Sample config.yaml: The following is a sample config.yaml file that uses one Spark history server to monitor data. Once you have configured the history server across your various nodes, they can be added to the servers tab. The metrics shown in the file are customizable. You can choose to remove metrics or en entire section (jobs, stages etc) and they won't be reported. You can also add properties to individual metrics. The following properties can be added:
  1. alias: The actual name of the metric as you would see it in the metric browser
  2. multiplier: Used to transform the metric value, particularly for cases where memory is reported in bytes. 1.0 by default.

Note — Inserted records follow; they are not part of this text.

First-principles data

When ordered Al0.25In0.75N (#25) is calculated with LDA, the energy of formation is -0.13 eV per atom.
When CsBe2BO3F2 (#155) is calculated with SevenNet-l3i5 (machine-learned potential), the volume is 14.2 Å³ per atom. As measured, CsBe2BO3F2 (R32) has a volume of 13.58 Å³/atom (293 K, diffraction).
When CaF2 (Pmc21) (+3.38% shear strain between [100] and [010]) is calculated with PBE, the lowest optical phonon at the zone centre (negative if imaginary) is 92.11 cm⁻¹ and the mean electronic relative permittivity is 2.240. Experiment gives unstrained CaF2 (fluorite, Fm-3m) an electronic permittivity of 2.06 (at optical frequencies).
When Li2Be2GeS (#99) is calculated with PBE, the volume is 13.9 Å³ per atom.
We ran PBE on ordered GaP0.875As0.125 (#216) ((111) in-plane biaxial strain of +2.25%, no out-of-plane cell relaxation) and found that its energy relative to the unstrained cell is 10.96 meV/atom.
We ran GW (G0W0 from PBE) on zinc-blende AlP (F-43m) and found that its calculated band gap is 2.33 eV. Experimentally, AlP (F-43m) has a band gap of 2.45 eV (300 K).
When W2GeSi3 (Cm) (-2.4% biaxial strain in the (001) plane) is calculated with MACE-MPA-0 (machine-learned potential), the volume is 13.5 Å³ per atom.
When Ta5HfC6 (#164) is calculated with r2SCAN, the density of states within about 0.4 eV of the Fermi level is 0.285 states/eV per atom.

First-principles data

## H-terminated Si(111) (one H per surface Si atom), etch step (*Si)SiI3 + H2O(g) → *SiH + SiI3(OH)(g) (H2O breaking the last Si-Si back bond), periodic slab with a lateral area of 1.15 nm²
r²SCAN+rVV10 results
remark: not checked against measurements
adsorption energy E_ads before reaction (negative = exothermic): -0.23 eV
relative energy of the separated products (separated reactants = 0): -0.56 eV
energy change on forming the adsorbed products from the separated reactants: -0.94 eV
desorption energy E_des of the volatile product: 0.38 eV

## α-cristobalite SiO2(101) with 4.9 single silanols per nm², reaction O-H* + Si(nPr)(OMe)3 → O-Si(OMe)3* + C3H8 (first ligand exchange), 1.63 nm² cell
RPBE//r²SCAN+rVV10 results
remark: not checked against measurements
E_ads before reaction (negative = bound): 0.01 eV
reaction energy after desorption of the gaseous product, relative to the separated reactants: -1.36 eV
energy of reaction from isolated reactants to isolated products, at the best site identified: -1.38 eV
pre-desorption reaction energy, from separated reactants to adsorbed products: -0.83 eV
energy of desorption of the gaseous product: -0.53 eV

First-principles data

1. half-Heusler hafnium nickel tin, substitutional As on the Sn site: r2SCAN with HSE06 band edges (remark: further charges may be stable) transition level above valence band (+1/0) 0.45 eV, transition level below conduction band (+1/0) 0.01 eV
2. tetragonal lithium calcium germanate in I-42m, #121, H interstitial: HSE06 transition level above valence band (+1/-1) 4.42 eV, transition level below conduction band (+1/-1) 1.75 eV
3. cubic indium(III) oxide, F interstitial neighboring substitutional Mo on the In site: HSE06 transition level above valence band (+1/0) 2.56 eV, transition level below conduction band (+1/0) 0.05 eV
4. monoclinic Ba6Sc2Al4O15 in P2/c, #13, O vacancy, at (x, y, z) = (0.32, 0.18, 0.69), Wyckoff 4g: r2SCAN with HSE06 band edges (remark: further charges may be stable) transition level above valence band (+2/0) 3.52 eV, transition level below conduction band (+2/0) 1.85 eV, transition level above valence band (0/-1) 4.92 eV, transition level below conduction band (0/-1) 0.45 eV, transition level above valence band (-1/-2) 5.16 eV, transition level below conduction band (-1/-2) 0.21 eV
5. 4H-SiC in P63mc, Ti on Si's site: HSE06 transition level above valence band (0/-1) 3.02 eV, transition level below conduction band (0/-1) 0.12 eV; vs lab value: SiC (4H, P63mc): defect level below the conduction band = 0.16 eV (for Ti, acceptor)
6. beta-gallium nitride, substitutional Si on the Ga site: r2SCAN with HSE06 band edges transition level above valence band (+1/0) 2.98 eV, transition level below conduction band (+1/0) 0.02 eV; vs lab value: GaN (P63mc): defect level below the conduction band = 30.19 meV (for Si, donor); GaN (wurtzite, P63mc): defect level below the conduction band = 29.5 meV (for Si, 4.2 K, neutral donor binding energy, two-electron satellite magneto-luminescence)
7. trigonal tellurium, H interstitial: r2SCAN+rVV10 with HSE06 band edges (remark: further charges may be stable) transition level above valence band (+1/-1) 0.47 eV, transition level below conduction band (+1/-1) 0.13 eV
8. luzonite-type InGa3As4, substitutional Mg on the Ga site: HSE06 transition level above valence band (0/-1) 0.03 eV, transition level below conduction band (0/-1) 0.97 eV
9. Ag2CdSnSeS3 in Cm, Sr on Ag's site: r2SCAN+rVV10 with HSE06 band edges transition level above valence band (+1/0) 1.11 eV, transition level below conduction band (+1/0) 0.02 eV
10. SiSeS in C2/m, F on S's site: HSE06 transition level above valence band (+1/0) 1.23 eV, transition level below conduction band (+1/0) 1.91 eV, transition level above valence band (0/-1) 2.13 eV, transition level below conduction band (0/-1) 1.01 eV
11. monoclinic HZO in Pc, #7, substitutional Y on the Hf site neighboring substitutional Y on the Hf site, ordered alloy structure: PBE0 (remark: the host may rearrange around Y_Hf–Y_Hf(+1)) transition level above valence band (+1/0) 0.89 eV
12. Bi3AsTe6 in R3m, Te vacancy, site 3a at 0 0 0.7: DD-RSH-CAM (remark: further charges may be stable) transition level above valence band (+2/0) 0.44 eV, transition level below conduction band (+2/0) 0.07 eV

- chalcopyrite InAlAs2: DFT-r2SCAN ΔH_f -0.51 eV/atom
- HgSnSCl2 in Cmcm, No. 63: DFT-HSE06 calculated band gap E_g 2.53 eV
- W7Ni8Pd9 in Pmmm: DFT-r2SCAN mass per unit volume 13.88 g/cm^3, atomisation energy per atom 5.43 eV/atom, N(E_F) 0.48 per eV per atom
- SrLa2Al3O9 in P-3m1, No. 164: DFT-r2SCAN V/N 10.9 Å3/atom
- Cu11ZnGa4 in Pm-3m, No. 221: DFT-r2SCAN ΔH_f -0.09 eV/atom
- Sc4O in P6_3/mmc, No. 194: DFT-PBEsol mass per unit volume 3.52 g/cm^3, formation energy ΔE_cp relative to the most competing phases 56 meV atom⁻¹, N(E_F) 1.34 per eV per atom
- AuMoN2 (0001) surface in P6_3/mmc, No. 194: DFT-PBEsol surface energy σ 1.78 J/m2
- Li3MgSiN3 in Pbca, No. 61: DFT-r2SCAN ΔH_f -0.94 eV/atom
- Be4TeSe3 in Pmn2_1, No. 31: r2SCAN+rVV10 total magnetic moment per atom 0.00 μB per atom
- Ca5Si2O8(O2) in P2_1/c, No. 14, (10-3) face: DFT-r2SCAN E_vac − E_VBM 3.72 eV
- CuInZrS3 in Pnma, No. 62: DFT-r2SCAN ΔH_f -1.09 eV/atom
- LuCoScSbI2 in R3m: r2SCAN+rVV10 mass per unit volume 6.57 g/cm^3, formation energy ΔE_cp relative to the most competing phases 79 meV atom⁻¹, atomisation energy per atom 4.26 eV/atom
- barium metaniobate in P-1, No. 2: DFT-r2SCAN compression modulus 85 GPa
- Ru2GaP in P2_1, No. 4: r2SCAN+rVV10 mass per unit volume 9.27 g/cm^3, formation energy ΔE_cp relative to the most competing phases 48 meV atom⁻¹, atomisation energy per atom 5.46 eV/atom
- Ba2SrLa5Ir2Ga10 in R-3m: r2SCAN+rVV10 ΔH_f -0.69 eV/atom
- In4SbP3 in I-42m: r2SCAN+rVV10 V/N 27.6 Å3/atom
- SrAg2SiS4 in I222, (001) surface: r2SCAN+rVV10 surface energy σ 0.56 J/m2
- CsZr14S12 in Cmmm, compare: mixture: RPBE against the same mixture relaxed again RPBE formation energy with respect to the mixture of competing phases 40 meV atom⁻¹
- titanium(IV) oxide in Pmmn, No. 59: DFT-HSE06 calculated smallest direct gap 4.69 eV; vs experimental value: TiO2 (anatase, I41/amd): smallest direct gap 3.5 eV
- ZnHf4N3 (0001) surface in P6_3/mmc, No. 194: RPBE RPBE ΔE_ads(*H) -1.17 eV
- Hf2Rh5Ga in Pbam, No. 55, Cu at infinite dilution: DFT-r2SCAN Cu solution enthalpy -0.28 eV, solution energy of Cu referenced to its chemical potential at saturation -0.27 eV, relaxation volume of the Cu solute -1.3 Å3, solution enthalpy difference (at saturation minus from the element) 0.01 eV
- Ba3Cu2ScInO5Te2 in C2/m: DFT-HSE06 total magnetic moment per atom 0.00 μB per atom
- Re3B4 in P63/mmc: DFT-r2SCAN shear modulus G 249 GPa, Young's modulus E 605 GPa
- Tm2Ni3Si5 (121) surface in Ibam, No. 72, no spin: DFT-r2SCAN surface energy σ 1.65 J/m2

  3. delta: Used to display a 'delta' or a difference between metrics that have an increasing value every minute. False by default.

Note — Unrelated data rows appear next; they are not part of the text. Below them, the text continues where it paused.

First-principles data

1. W2Re2S5Te3 (P3m1): SCAN+rVV10 density of states within about 0.4 eV of the Fermi level 0.334 states/eV per atom
2. In4GaAs3Sb2 (Imm2, No. 44): r2SCAN formation energy -0.06 eV per atom
3. Rb2CsNbO4 (I-42m, No. 121), +3% shear deformation between [001] and [100]: M06-SX computed band gap 5.03 eV
4. Ag2Au6InSb (C2, No. 5): PBEsol density of states within about 0.2 eV of the Fermi level 0.266 states/eV per atom
5. ZrPdSb (Pnma, No. 62): MS-PBEl density of states within about 0.4 eV of the Fermi level 0.476 states/eV per atom
6. Ti2Mo2C3 (R-3m, No. 166): PBEsol volume 11.2 Å³ per atom
7. Zr5W3 (P4/mmm, No. 123), keeping the Ta5W3 lattice: MN15-L density of states within about 0.2 eV of the Fermi level 1.337 states/eV per atom
8. AuCu2GeTe4 (I-42m): PET-MAD-S 1.6 (machine-learned potential) elastic constant C44 30.06 GPa, Poisson's ratio (Hill average) 0.341, longitudinal speed of sound in a polycrystal 3.473 km/s, transverse speed of sound in a polycrystal 1.707 km/s, elastic Debye temperature 189.1 K
9. Mg3Zn2CdSe3Te3 (Cm): HSE12s computed band gap 2.30 eV
10. Sc5Pt4Sn (P4/mmm, No. 123), under uniaxial strain of +1.6% in the [100] direction: vdW-DF-cx density of states within about 0.2 eV of the Fermi level 0.653 states/eV per atom
11. Ni2GeS4 (Fd-3m): LDA formation energy -0.45 eV per atom
12. NbWSe4 (Pm, No. 6): GFN1-xTB (tight binding) lowest optical phonon at the zone centre (negative if imaginary) 90.51 cm⁻¹
13. V5Al2C3 (R-3m), +3% shear strain between [1-100] and [11-20]: HSE06 computed band gap 0.00 eV
14. NaSnCl3 (Pm): HSE06 volume 33.6 Å³ per atom
15. Y2NiZn3 (Pmm2, No. 25), keeping the La2NiZn3 lattice: rMS-RPBEl density of states within about 0.2 eV of the Fermi level 0.773 states/eV per atom
16. Mg2Al2Se5 (P-3m1), at 3 GPa: LDA electron effective mass 0.18 electron masses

DFT results

Crystal & Space group & Case & Functional & Remark & Result & measured \\
\hline
(100)-oriented orthorhombic GeSi5 surface & Imm2, No. 44 & 5.8-Å-thick slab passivated with hydrogen & PBE0@PBE & - & theoretical energy band gap 2.86 eV & - \\
trigonal ordered Sn0.25Ge0.75 & P3m1, No. 156 & neutral Ge interstitial (Ge_{i}), supercell size: 36 atoms & revTPSS & - & average DOS within approximately ±0.4 eV of the Fermi level 0.169 states/eV per atom & - \\
Al3InGa2As6 & P1 & - & PBE+D3 & doubtful: it includes the strain energy of another functional's geometry & energy relative to the composition-weighted average of In2GaAs3 and Al2GaAs3 in their Imm2 forms 4.214 meV atom⁻¹ & - \\
hexagonal Ba2Ag2CS & P-6m2, No. 187 & As at the C position (AsC), 1/4 substitution & PBE & doubtful: it includes the strain energy of another functional's geometry & substitution energy -4.21 eV & - \\
hexagonal Ca4Sb2Se & P-6m2, No. 187 & - & HSE06@PBE & - & theoretical max. energy gap near EF 1.800 eV; theoretical HOMO-LUMO gap 1.800 eV & - \\
orthorhombic PtSi & Pnma, No. 62 & As at the Si position (AsSi), 1/16 substitution & r2SCAN & - & average DOS within approximately ±0.4 eV of the Fermi level 0.251 states/eV per atom & - \\
(11-20)-oriented rhombohedral NaNCO surface & R3m, No. 160 & thickness t = 5.2 Å & PBE & - & CBM depth below vacuum 1.43 eV & - \\
orthorhombic TiW6 & Fmmm, No. 69 & - & r2SCAN & - & mean atomic volume 16.0 Å³/atom & - \\
orthorhombic ordered Ta0.5Nb0.5 & Cmmm, No. 65 & - & PET-OMAD-S (machine-learned potential) & - & mean atomic volume 17.6 Å³/atom & - \\
orthorhombic PbSiGe6 & Amm2, No. 38 & - & GFN1-xTB (tight binding) & - & transverse wave speed cT in a polycrystalline solid 2.216 km/s; θD from the mean sound velocity 248.7 K & - \\
(110)-oriented full-Heusler Co2FeSi surface & - & thickness t = 7.9 Å & PBE & - & spin polarization P close to the Fermi level -20.73 %; max. atomic spin moment ms 2.929 μ_B & - \\
orthorhombic TaPtSi2 & Pmn2_1, No. 31 & - & PBEsol & - & mean atomic volume 15.6 Å³/atom & - \\
rhombohedral MgCdAlIn3S8 & R3m, No. 160 & - & PET-OMAD-S (machine-learned potential) & - & E_form -0.83 eV per atom & - \\
Cu2Cd3Sn3O8 & C2 & Ag substituting for Sn (site 2 of 2), 1 in 6 & PBEsol & - & substitution energy 1.27 eV & - \\
(100)-oriented monoclinic ZnSnO3 surface & C2/m, No. 12 & thickness t = 6.3 Å & HSE06@PBE & - & theoretical energy band gap 2.21 eV & bulk ZnSnO3 (R-3): band gap = 3.7 eV (powder, optical absorption) \\
orthorhombic SnSO4 & Pnma, No. 62 & - & HSE06@PBE & - & theoretical smallest valence-to-conduction band gap at the same k-point 5.307 eV & - \\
Simulation summary

Task: estimate the rev-vdW-DF2 result for VSn2Pt2S10 (P-3m1).
Answer: formation energy -0.56 eV/atom

Q: What does rev-vdW-DF2 give for GeC (Imm2)?
A: The formation energy is 1.24 eV/atom.

Q: What does MACE-MPA-0 (machine-learned potential) give for WIr3Ni4 (I4/mmm)?
A: The formation energy is -0.02 eV/atom.

Task: estimate the HSE06 hybrid DFT result for Ti2Fe2Rh2GaAl (P-4m2).
Answer: formation energy -0.67 eV/atom

Q: What does BEEF-vdW give for Ca8Zn6AlCd (Cmmm) (remark: doubtful: it includes the strain energy of another functional's geometry)?
A: The formation energy is -0.26 eV/atom.

Task: estimate the DFT (PBEsol) result for Pt2Cu3Al2 (R3m).
Answer: formation energy -0.22 eV/atom

Task: estimate the DFT-LDA result for TiTe (P-6m2).
Answer: formation energy -0.76 eV/atom

Q: What does HSE06 hybrid DFT give for BiAsSe3 (P21/m) (remark: doubtful: it includes the strain energy of another functional's geometry)?
A: The formation energy is -0.19 eV/atom.

Task: estimate the optB86b-vdW result for Y3RuTl3Ge2 (P-62m) (remark: doubtful: it includes the strain energy of another functional's geometry).
Answer: formation energy -0.44 eV/atom

Task: estimate the PET-MAD-S 1.6 (machine-learned potential) result for ScAuSn (P-6m2).
Answer: formation energy -0.63 eV/atom

In experiments on PtS (P42/mmc), the formation enthalpy is -20.18 kcal/mol (298 K).
Q: What does PET-OMat-S (machine-learned potential) give for PtS (P42/mmc)?
A: The formation energy is -0.44 eV/atom.

Task: estimate the BEEF-vdW result for WGa12 (Im-3) (remark: doubtful: this method may have relaxed the cell to another structure than the given one).
Answer: formation energy 0.02 eV/atom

{"compound": "KRb2BP2", "space_group": "I4/mmm", "method": "DFT (PBEsol)", "remark": "doubtful", "average high-frequency dielectric constant": 4.350, "zero-frequency electronic refractive index (directional average)": 2.086}
{"compound": "Pb3CaBa2S6", "space_group": "C2/m", "method": "DFT (PBEsol)", "average high-frequency dielectric constant": 7.714, "zero-frequency electronic refractive index (directional average)": 2.777}
{"compound": "Au3KCs2Br6", "space_group": "C2/m", "method": "r2SCAN meta-GGA", "average high-frequency dielectric constant": 2.320, "zero-frequency electronic refractive index (directional average)": 1.523}
{"compound": "Ti2CaSrN4", "space_group": "P4mm", "method": "r2SCAN+D3(BJ)-ATM", "remark": "doubtful", "average high-frequency dielectric constant": 7.370, "zero-frequency electronic refractive index (directional average)": 2.715}
{"compound": "BaLa2O4", "space_group": "Fd-3m", "method": "r2SCAN meta-GGA", "average high-frequency dielectric constant": 3.713, "zero-frequency electronic refractive index (directional average)": 1.927, "optical anisotropy Δn (ne − no)": 0.000}
{"compound": "Bi2Zn3Ca3SbH3", "space_group": "R3", "method": "r2SCAN meta-GGA", "average high-frequency dielectric constant": 11.88, "zero-frequency electronic refractive index (directional average)": 3.447}
{"compound": "AlLuY2O6", "space_group": "R-3", "method": "DFT (PBEsol)", "average high-frequency dielectric constant": 4.326, "zero-frequency electronic refractive index (directional average)": 2.080, "optical anisotropy Δn (ne − no)": -0.148}
{"compound": "GaTlFr2Cl6", "space_group": "Fm-3m", "system": "on the lattice of Fr2TlInCl6", "method": "AK13", "average high-frequency dielectric constant": 2.678, "zero-frequency electronic refractive index (directional average)": 1.637, "optical anisotropy Δn (ne − no)": 0.000}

Computed values

We ran HSE06 on Li2HfO3 (No. 15) and found that its electronic permittivity is 3.54, its lowest optical vibration at Γ is 69 cm⁻¹ and its highest vibration at Γ, with the longitudinal shift is 822 cm⁻¹.

When SrMgGa (No. 129) is calculated with r2SCAN, the magnetic moment is 0.00 μB per atom.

First-principles data

Crystal	Space group	Theory	Enthalpy of formation [eV/atom]
Se2Te2Y3	C2/m, no. 12	r2SCAN+rVV10	-1.9
S6ScY3	R-3, no. 148	r2SCAN+rVV10	-2.3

  4. cluster: The cluster-rollup qualifier specifies how the Controller aggregates metric values in a tier (a cluster of nodes). The value is an enumerated type. Valid values are INDIVIDUAL (default) or COLLECTIVE.
  5. aggregation: The aggregator qualifier specifies how the Machine Agent aggregates the values reported during a one-minute period. Valid values are AVERAGE (default) or SUM or OBSERVATION.

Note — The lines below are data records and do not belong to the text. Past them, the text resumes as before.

First-principles data

| compound | symmetry | case | experiment | functional | result |
|---|---|---|---|---|---|
| FePtCu | #44 | spins up-up-down | - | DFT-PBEsol | magnetization M 0.35 μB per atom |
| C3H5N9 | P-1 | -1.5% biaxial strain in the (001) plane | - | GW (G0W0 from HSE06) | computed band gap 6.74 eV |
| NbB2 | P63/mmc | - | NbB2 (ε, hexagonal, P6/mmm): density 7 g/cm³ (theoretical density) | DFT (r2SCAN) | calculated density 6.422 g/cm3; average nearest-neighbor distance ⟨d_NN⟩ 1.960 angstrom; a-axis length 3.054 angstrom; c lattice constant 14.66 angstrom; mean bond length between the Nb site and its 10 nearest neighbours 2.424 angstrom |
| C10H12N2 | Cc | at 0.5 GPa | - | evGW@r2SCAN | computed band gap 5.60 eV |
DFT-r2SCAN run on RhIn2 (Fm-3m) finished: volume = 21 Å³/atom
rVV10 run on CTe2 (Pa-3) finished: volume = 35 Å³/atom
DFT-r2SCAN run on WCrNi6 (Pmm2) finished: volume = 11 Å³/atom
vdW-DF2 run on La3BiSe2 (P-3m1, trigonal), P = 1 GPa finished: volume = 33 Å³/atom
MS-B86bl run on LaLi2Au3 (P4/mmm) finished: volume = 19 Å³/atom
rVV10 run on C4H6Cl10Si4 (P-1, triclinic), P = 8 GPa finished: volume = 14 Å³/atom; vs experiment: C4H6Cl10Si4 (P-1) at ambient pressure: volume = 18.94 Å³/atom (293 K, diffraction)
DFT-r2SCAN run on TaMoCo3Cu (R3m, rhombohedral) finished: volume = 13 Å³/atom
CHGNet 0.3.0 (machine-learned potential) run on Sn2Cu5S7 (C2), -1.2% biaxial strain in the (100) plane finished: volume = 20 Å³/atom; vs experiment: unstrained Sn2Cu5S7 (C2): volume = 19.59 Å³/atom (293 K, diffraction)
rev-vdW-DF2 run on Sn2As2Te5 (P-3m1), P-3m1 order with 14% unlike pairs finished: volume = 30 Å³/atom
PBE0 run on Na3PuO4 (Fmmm), +2.4% biaxial strain in the (001) plane finished: volume = 14 Å³/atom; vs experiment: unstrained Na3PuO4 (Fmmm): volume = 13.32 Å³/atom (298 K, diffraction)
DFT-r2SCAN run on Ca3CdZn2N2As2 (Pm, monoclinic) finished: volume = 19 Å³/atom
DFT-PBEsol run on HfTa2W8 (C2/m, monoclinic), +0.75% axial strain in the [001] direction finished: volume = 16 Å³/atom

  6. time: The time-rollup qualifier specifies how the Controller rolls up the values when it converts from one-minute granularity tables to 10-minute granularity and 60-minute granularity tables over time. Valid values are AVERAGE (default) or SUM or CURRENT.
#This will publish metrics to one tier (highly recommended)
#Instructions on how to retrieve the Component ID can be found in the Metric Path section of https://docs.appdynamics.com/display/PRO42/Build+a+Monitoring+Extension+Using+Java
#For Controllers 4.2.10+, you can also use the tier name instead of the component ID.
metricPrefix: "Server|Component:|Custom Metrics|Spark Monitor|"

#Add your Spark History Servers here. Please refer to the extension docs for Spark history & event logging configuration details.
servers:
   - host: "localhost"
     port: 18080
     name: "Spark Master"


#Generic metric prefix used to show metrics in AppDynamics (not recommended)
#metricPrefix: "Custom Metrics|Spark"

numberOfThreads: 5

## This section can be used to configure metrics published by the extension. You have the ability to add multipliers & modify the metric qualifiers for each metric.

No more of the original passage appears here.